INSTRUCTIONS:
**A)** According to the passage, what did the writer have to step away from to live in integrity with the self?
**B)** Please say whether each statement agrees with the passage, answering yes or no with the deciding words quoted: (i) The writer went through pain and grief after leaving the marriage. (ii) The writer has never crossed the line into areas where the writer did not belong. (iii) The writer now aims to supply people's answers directly.

DOCUMENT EXTRACT:

To live in integrity with my self I have had to step away from every controlling or co-dependent relationship.

I am learning to help people in a whole new way, to ask questions that causes them to seek the answers that come from the Holy Spirit and not play that role myself. There has been so many times when I really thought I knew what was going on in someone else only to learn that that was what I needed to look at in myself or perhaps a judgment I had come to about another.

I am learning to tread this path carefully, not to get entangled in another person’s stuff or believe I have the answers for everyone.

Its been challenging for I do believe that I can come along side those I am called to and support them as they seek to hear from their own internal guide. It has been an interesting journey to this point and there have been times I have crossed the line into areas I am now seeing I did not belong.

When I left my marriage I went through a period of pain and grief. It caused me to look deep into my heart and examine my motives.

GIVEN RECORDS:
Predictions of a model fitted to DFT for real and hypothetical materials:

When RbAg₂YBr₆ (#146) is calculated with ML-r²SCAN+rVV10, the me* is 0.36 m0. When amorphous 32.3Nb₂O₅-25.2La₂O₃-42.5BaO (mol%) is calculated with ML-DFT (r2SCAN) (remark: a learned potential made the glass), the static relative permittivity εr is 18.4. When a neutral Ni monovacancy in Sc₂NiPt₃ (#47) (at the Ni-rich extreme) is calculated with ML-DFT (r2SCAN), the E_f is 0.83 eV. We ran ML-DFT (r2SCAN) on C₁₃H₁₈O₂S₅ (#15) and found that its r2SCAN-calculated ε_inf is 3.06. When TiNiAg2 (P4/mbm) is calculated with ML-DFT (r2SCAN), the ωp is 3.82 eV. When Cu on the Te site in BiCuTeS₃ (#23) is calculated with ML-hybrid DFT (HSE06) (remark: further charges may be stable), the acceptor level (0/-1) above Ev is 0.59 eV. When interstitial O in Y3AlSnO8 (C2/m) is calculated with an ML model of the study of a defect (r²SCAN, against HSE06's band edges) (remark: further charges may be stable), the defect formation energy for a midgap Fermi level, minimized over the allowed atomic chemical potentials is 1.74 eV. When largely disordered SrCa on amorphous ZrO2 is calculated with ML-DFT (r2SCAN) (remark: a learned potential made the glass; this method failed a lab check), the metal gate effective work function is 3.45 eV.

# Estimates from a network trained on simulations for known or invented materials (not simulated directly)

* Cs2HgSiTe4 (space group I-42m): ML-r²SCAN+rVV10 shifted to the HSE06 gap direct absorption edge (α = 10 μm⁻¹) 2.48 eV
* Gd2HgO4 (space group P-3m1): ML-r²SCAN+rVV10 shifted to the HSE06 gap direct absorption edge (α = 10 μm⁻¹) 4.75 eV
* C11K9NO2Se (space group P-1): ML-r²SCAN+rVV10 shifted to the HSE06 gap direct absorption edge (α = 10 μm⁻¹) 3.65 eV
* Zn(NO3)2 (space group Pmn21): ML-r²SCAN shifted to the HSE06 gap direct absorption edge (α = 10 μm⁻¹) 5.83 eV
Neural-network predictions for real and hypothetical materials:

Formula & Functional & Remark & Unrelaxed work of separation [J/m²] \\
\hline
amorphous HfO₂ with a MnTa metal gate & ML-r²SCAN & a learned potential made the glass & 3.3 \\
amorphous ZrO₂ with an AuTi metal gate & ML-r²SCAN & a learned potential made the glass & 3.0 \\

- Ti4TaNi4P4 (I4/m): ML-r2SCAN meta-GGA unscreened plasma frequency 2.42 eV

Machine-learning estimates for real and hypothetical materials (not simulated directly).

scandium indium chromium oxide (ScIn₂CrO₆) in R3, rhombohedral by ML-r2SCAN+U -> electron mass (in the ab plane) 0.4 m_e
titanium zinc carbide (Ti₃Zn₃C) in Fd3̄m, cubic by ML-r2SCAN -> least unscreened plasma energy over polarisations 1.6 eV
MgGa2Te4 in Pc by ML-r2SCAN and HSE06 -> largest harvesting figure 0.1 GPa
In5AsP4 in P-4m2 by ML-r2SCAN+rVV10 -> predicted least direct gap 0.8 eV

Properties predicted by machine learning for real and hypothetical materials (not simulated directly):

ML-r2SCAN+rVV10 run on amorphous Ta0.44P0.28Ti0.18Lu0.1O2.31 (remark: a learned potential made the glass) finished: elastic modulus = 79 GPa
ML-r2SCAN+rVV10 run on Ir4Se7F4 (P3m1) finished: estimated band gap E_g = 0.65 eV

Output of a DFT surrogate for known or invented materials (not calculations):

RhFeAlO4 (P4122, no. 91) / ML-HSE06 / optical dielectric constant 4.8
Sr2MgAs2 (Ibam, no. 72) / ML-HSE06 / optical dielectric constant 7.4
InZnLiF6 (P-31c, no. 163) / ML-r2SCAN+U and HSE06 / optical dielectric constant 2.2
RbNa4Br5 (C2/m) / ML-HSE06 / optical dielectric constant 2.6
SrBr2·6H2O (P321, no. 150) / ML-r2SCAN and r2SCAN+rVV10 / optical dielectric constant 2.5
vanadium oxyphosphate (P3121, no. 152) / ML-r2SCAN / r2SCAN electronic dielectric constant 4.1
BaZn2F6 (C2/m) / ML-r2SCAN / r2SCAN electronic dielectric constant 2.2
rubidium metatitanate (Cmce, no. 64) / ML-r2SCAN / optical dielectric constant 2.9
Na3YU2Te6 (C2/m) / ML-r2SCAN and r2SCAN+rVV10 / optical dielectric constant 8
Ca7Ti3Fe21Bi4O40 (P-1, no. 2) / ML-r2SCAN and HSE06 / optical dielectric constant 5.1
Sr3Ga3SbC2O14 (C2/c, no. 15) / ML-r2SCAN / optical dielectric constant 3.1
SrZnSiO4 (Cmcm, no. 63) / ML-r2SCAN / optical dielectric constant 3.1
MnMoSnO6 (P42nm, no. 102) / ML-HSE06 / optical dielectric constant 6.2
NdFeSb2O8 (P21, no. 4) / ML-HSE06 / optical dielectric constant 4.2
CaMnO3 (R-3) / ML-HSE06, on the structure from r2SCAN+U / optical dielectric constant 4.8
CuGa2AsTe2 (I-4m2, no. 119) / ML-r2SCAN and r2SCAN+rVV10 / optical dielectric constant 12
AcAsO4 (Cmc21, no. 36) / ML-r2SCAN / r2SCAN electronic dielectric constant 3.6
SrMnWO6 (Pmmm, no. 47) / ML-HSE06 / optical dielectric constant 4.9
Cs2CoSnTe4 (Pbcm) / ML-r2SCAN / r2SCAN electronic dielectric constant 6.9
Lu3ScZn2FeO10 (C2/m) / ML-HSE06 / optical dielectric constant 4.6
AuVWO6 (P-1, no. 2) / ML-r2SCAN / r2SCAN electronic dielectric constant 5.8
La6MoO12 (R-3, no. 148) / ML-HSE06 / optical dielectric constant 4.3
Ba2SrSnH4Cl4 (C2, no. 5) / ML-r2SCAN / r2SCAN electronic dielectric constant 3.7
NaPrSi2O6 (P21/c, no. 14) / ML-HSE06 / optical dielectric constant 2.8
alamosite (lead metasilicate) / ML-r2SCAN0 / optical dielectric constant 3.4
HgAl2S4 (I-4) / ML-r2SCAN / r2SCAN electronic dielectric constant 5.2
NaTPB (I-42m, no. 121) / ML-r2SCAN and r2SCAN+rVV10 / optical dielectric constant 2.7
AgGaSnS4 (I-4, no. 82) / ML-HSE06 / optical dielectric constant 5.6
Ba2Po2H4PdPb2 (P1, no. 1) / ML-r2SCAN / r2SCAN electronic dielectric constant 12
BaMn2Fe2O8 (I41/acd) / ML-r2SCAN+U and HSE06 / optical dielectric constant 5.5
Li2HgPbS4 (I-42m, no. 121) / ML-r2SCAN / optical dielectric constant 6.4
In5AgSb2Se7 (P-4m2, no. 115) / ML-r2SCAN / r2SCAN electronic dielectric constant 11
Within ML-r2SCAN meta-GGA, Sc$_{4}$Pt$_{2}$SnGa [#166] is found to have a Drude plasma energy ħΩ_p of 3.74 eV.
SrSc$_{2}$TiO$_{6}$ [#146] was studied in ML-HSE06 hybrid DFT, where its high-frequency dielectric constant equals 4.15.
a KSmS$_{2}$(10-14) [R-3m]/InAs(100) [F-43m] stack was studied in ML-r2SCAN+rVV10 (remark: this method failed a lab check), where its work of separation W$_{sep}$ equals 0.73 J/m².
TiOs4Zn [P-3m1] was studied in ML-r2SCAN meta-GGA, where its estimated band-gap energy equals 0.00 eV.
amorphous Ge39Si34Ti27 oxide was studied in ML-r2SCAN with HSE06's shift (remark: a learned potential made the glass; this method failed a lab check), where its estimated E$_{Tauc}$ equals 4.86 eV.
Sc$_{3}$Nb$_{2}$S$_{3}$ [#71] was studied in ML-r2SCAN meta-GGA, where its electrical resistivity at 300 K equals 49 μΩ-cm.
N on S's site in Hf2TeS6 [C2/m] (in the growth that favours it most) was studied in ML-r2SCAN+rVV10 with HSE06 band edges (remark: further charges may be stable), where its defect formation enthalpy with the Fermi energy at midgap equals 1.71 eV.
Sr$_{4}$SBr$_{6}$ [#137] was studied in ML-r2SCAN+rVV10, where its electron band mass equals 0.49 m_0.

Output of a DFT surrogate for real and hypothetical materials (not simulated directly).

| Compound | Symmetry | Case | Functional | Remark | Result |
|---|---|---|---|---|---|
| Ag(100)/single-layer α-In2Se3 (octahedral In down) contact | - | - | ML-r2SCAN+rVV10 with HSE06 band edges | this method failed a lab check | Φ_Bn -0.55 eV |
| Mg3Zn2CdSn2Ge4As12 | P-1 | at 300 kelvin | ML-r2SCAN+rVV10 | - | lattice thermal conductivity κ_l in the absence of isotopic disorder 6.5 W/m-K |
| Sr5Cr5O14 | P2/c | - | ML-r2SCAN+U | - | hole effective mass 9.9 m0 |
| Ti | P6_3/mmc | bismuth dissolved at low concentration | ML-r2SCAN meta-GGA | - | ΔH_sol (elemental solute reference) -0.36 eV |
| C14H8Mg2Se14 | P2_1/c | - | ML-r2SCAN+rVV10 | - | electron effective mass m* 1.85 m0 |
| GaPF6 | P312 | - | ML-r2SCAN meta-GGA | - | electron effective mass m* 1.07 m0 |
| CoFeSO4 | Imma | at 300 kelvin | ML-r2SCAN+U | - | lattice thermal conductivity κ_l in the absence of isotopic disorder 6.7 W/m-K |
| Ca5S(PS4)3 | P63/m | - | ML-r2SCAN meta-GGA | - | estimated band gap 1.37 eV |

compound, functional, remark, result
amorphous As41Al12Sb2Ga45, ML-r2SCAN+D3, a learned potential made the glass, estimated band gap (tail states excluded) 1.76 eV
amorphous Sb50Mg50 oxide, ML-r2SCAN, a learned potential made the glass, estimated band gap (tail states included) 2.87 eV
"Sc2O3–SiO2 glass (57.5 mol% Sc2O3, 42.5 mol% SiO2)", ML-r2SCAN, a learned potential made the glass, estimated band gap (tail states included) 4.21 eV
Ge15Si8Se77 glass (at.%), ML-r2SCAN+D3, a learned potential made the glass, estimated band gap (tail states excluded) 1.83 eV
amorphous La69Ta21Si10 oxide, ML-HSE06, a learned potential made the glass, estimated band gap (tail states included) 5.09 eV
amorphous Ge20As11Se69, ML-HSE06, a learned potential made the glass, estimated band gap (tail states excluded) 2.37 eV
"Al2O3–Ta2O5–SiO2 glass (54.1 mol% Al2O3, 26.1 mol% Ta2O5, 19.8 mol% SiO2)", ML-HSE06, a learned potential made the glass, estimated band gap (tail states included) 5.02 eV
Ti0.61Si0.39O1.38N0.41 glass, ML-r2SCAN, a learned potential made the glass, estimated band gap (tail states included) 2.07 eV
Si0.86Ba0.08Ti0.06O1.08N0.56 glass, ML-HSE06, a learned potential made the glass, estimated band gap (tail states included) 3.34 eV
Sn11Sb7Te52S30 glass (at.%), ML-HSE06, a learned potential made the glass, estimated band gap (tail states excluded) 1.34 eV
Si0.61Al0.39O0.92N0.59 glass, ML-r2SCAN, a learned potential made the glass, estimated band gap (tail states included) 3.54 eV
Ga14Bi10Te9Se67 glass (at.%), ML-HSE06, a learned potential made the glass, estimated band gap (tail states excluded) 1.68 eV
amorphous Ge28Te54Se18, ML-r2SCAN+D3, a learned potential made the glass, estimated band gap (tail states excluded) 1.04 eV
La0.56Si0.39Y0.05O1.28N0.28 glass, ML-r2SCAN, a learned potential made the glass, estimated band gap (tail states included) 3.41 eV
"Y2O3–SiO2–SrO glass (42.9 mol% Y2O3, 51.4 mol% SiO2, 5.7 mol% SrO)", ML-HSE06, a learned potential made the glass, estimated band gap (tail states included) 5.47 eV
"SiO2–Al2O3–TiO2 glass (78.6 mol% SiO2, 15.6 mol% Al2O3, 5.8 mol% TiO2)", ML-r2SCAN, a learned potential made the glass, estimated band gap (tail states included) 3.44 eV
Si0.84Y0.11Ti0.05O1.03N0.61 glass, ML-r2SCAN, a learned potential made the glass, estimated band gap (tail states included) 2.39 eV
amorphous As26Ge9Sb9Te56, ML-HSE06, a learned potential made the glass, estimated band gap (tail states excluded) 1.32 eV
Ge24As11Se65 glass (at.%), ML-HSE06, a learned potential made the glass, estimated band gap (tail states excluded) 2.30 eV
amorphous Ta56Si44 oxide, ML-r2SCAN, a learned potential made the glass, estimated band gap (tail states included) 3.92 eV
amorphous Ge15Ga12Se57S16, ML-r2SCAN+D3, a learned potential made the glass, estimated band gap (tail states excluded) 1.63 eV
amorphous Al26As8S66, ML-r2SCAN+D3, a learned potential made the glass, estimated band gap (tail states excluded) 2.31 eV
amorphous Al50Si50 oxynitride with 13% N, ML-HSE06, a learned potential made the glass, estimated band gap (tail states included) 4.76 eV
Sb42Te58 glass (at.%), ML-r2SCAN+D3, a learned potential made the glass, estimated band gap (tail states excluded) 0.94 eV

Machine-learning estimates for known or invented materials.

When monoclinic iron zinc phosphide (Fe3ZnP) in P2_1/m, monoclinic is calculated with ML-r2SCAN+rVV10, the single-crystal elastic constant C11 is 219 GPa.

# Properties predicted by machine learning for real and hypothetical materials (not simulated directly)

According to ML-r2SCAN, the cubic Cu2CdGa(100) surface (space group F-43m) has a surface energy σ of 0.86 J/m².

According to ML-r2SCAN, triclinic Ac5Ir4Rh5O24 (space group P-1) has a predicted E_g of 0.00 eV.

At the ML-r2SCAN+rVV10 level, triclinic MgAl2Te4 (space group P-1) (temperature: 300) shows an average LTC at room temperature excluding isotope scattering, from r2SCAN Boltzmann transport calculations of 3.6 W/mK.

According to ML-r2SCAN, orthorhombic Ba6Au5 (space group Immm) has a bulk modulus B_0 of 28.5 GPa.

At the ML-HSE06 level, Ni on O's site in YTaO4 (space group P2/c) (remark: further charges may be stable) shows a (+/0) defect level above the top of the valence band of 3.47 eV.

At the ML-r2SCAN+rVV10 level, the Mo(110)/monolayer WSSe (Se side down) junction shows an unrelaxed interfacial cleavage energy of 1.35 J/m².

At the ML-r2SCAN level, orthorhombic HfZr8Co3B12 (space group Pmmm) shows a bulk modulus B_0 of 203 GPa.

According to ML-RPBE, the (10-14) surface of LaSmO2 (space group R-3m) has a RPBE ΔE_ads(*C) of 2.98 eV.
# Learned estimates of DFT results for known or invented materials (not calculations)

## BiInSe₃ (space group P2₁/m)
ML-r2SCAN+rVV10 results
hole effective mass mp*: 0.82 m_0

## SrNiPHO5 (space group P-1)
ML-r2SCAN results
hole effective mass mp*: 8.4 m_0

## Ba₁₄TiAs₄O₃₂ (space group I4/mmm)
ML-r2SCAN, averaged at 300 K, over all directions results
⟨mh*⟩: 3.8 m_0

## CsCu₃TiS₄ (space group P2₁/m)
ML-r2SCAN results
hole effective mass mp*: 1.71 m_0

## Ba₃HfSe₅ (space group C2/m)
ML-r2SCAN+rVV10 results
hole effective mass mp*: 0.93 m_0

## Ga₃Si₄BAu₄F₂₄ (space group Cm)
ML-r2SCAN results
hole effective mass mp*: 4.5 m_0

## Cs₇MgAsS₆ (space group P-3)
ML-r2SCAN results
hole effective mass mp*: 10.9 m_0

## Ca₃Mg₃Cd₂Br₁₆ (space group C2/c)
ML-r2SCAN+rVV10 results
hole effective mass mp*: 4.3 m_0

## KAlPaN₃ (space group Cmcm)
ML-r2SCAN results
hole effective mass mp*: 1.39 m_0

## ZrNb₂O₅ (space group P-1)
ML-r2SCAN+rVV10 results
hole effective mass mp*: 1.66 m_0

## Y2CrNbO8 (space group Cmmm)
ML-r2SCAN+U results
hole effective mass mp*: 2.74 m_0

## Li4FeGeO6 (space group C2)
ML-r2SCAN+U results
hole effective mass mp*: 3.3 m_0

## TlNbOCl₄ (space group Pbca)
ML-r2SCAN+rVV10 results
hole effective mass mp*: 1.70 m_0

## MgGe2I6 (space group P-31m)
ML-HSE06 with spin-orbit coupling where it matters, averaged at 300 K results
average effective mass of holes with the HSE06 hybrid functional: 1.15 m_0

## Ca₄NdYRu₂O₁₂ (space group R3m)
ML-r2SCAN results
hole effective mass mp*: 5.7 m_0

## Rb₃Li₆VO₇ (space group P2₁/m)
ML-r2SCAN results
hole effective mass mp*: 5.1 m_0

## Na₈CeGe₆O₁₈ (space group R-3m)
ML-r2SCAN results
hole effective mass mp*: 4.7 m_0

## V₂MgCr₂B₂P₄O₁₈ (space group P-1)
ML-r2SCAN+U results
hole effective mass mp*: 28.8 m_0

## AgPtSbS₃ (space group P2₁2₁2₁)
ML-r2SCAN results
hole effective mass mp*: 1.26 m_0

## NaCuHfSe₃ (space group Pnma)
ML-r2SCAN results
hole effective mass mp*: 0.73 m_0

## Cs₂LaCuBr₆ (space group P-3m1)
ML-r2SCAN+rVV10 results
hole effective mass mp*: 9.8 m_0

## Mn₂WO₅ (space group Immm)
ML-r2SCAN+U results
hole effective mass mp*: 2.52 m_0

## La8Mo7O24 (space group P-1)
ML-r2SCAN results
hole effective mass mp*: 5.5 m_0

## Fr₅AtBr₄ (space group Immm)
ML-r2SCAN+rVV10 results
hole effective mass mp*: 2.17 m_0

SOLUTIONS TO THE PROBLEMS:
**A)** Every controlling or co-dependent relationship.

**B)**
(i) Yes: "When I left my marriage I went through a period of pain and grief."
(ii) No: "there have been times I have crossed the line into areas I am now seeing I did not belong."
(iii) No: "to ask questions that causes them to seek the answers that come from the Holy Spirit and not play that role myself."